Excerpt to read

****************************************

PDA

View Full Version : Low rendering performance



Sergey K.
06-11-2007, 01:39 PM
The problem is that i have a relatively low FPS while rendering a scene:

FPS: 20
Triangles: 274180
Batches (DIPs): 11
MTriangles/s: about 5.3

Geometry is a fullscreen terrain with bumpmapping and an keyframe-interpolated bumpmapped model.

GeForce 6600 256Mb
P-IV Northwood 2.2 GHz

Internal GPU timing says that GPU idle time is within 2-5%

What could be the problem? (or is it realy a problem?)

Jackis
06-11-2007, 02:13 PM
Do you store all your data in VBO?
Does FPS increase when you switch your screen resoulution DOWN (fill-rate limited) or not?
Many-many question, you gave very little useful information to say anything on that.

Sergey K.
06-11-2007, 02:17 PM
VBO with GL_STATIC_DRAW_ARB flag is used for both models.

****************************************

Work to be completed
According to the forum thread on low rendering performance, how many triangles does the scene contain?

****************************************

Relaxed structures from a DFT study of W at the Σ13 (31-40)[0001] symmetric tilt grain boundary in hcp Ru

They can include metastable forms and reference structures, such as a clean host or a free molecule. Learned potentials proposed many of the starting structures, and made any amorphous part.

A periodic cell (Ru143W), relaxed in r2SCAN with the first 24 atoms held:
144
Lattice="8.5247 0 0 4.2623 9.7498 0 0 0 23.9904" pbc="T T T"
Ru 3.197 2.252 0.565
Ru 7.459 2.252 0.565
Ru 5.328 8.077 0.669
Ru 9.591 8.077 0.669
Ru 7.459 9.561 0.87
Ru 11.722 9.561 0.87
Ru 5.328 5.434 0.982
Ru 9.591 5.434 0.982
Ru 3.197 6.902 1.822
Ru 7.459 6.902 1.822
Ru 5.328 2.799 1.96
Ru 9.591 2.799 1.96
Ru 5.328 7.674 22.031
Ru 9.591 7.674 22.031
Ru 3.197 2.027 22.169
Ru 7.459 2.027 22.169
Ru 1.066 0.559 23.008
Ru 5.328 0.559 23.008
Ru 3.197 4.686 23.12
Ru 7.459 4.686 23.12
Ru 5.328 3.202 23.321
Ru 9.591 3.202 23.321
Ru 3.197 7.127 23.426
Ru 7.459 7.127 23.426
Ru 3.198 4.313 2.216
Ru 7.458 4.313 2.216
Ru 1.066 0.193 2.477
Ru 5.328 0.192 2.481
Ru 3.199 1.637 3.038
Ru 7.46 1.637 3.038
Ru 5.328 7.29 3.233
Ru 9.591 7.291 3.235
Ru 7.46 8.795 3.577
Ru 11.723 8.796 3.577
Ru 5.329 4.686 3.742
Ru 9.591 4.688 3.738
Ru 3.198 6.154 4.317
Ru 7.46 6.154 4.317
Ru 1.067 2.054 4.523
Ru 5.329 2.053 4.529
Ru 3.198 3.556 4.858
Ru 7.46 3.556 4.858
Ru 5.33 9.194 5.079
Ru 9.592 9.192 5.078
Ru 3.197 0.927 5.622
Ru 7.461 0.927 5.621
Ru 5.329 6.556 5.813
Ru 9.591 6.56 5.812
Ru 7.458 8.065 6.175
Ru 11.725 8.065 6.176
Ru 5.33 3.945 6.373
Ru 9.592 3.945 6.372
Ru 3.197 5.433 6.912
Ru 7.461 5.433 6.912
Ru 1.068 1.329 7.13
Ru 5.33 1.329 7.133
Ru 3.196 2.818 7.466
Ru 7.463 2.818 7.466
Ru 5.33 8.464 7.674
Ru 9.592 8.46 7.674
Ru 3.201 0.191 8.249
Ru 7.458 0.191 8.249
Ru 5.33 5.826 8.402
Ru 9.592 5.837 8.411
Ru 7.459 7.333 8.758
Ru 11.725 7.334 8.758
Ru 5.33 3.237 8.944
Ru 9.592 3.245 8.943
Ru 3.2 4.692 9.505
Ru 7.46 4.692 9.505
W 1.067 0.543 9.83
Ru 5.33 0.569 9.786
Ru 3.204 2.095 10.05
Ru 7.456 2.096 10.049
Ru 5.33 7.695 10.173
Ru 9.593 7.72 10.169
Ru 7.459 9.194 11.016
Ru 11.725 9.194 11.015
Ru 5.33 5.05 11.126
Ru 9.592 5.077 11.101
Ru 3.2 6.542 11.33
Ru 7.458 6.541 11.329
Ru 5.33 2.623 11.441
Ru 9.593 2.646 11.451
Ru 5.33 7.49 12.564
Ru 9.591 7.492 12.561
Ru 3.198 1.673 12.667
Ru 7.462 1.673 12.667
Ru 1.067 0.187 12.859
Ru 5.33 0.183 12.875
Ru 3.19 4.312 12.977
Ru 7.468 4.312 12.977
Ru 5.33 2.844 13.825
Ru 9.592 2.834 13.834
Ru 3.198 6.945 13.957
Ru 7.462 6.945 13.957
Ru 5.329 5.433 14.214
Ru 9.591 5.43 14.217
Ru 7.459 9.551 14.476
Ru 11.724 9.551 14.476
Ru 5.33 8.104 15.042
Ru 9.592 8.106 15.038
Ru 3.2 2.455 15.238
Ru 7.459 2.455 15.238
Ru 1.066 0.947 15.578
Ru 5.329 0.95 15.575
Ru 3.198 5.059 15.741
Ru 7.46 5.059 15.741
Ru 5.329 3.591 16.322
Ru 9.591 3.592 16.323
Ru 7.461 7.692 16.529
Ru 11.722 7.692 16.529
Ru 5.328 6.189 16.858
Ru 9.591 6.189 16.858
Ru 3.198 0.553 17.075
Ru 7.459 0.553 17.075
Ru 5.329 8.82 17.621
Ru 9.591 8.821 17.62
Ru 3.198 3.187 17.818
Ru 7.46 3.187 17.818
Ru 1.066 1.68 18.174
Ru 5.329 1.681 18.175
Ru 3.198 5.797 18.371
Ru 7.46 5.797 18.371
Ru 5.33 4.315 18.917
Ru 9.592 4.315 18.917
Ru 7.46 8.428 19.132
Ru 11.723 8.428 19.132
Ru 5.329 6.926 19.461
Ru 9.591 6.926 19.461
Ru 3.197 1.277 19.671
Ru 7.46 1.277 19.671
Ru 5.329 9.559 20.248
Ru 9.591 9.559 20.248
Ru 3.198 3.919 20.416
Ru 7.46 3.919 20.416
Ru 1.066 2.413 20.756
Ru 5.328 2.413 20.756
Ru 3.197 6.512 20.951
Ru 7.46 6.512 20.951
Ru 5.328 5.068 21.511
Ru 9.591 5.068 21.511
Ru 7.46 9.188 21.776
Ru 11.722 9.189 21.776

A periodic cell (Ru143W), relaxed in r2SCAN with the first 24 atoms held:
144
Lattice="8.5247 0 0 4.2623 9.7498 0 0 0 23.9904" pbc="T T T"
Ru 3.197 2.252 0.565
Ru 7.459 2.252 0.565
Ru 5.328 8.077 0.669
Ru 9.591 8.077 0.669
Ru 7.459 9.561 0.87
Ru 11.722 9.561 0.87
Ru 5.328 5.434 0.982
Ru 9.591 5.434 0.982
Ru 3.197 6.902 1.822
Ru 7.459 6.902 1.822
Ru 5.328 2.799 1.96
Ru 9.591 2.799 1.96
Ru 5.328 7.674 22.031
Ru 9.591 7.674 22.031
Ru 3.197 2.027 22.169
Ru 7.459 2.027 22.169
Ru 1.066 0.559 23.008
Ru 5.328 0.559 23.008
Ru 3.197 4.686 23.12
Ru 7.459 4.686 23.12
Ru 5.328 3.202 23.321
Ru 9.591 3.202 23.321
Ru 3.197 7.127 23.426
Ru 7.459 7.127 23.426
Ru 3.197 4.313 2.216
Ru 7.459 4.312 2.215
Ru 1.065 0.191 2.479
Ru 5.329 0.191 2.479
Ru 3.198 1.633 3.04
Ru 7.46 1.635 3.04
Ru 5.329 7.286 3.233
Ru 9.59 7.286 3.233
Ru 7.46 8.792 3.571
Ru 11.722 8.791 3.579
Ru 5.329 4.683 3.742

****************************************

Exercise solution
274180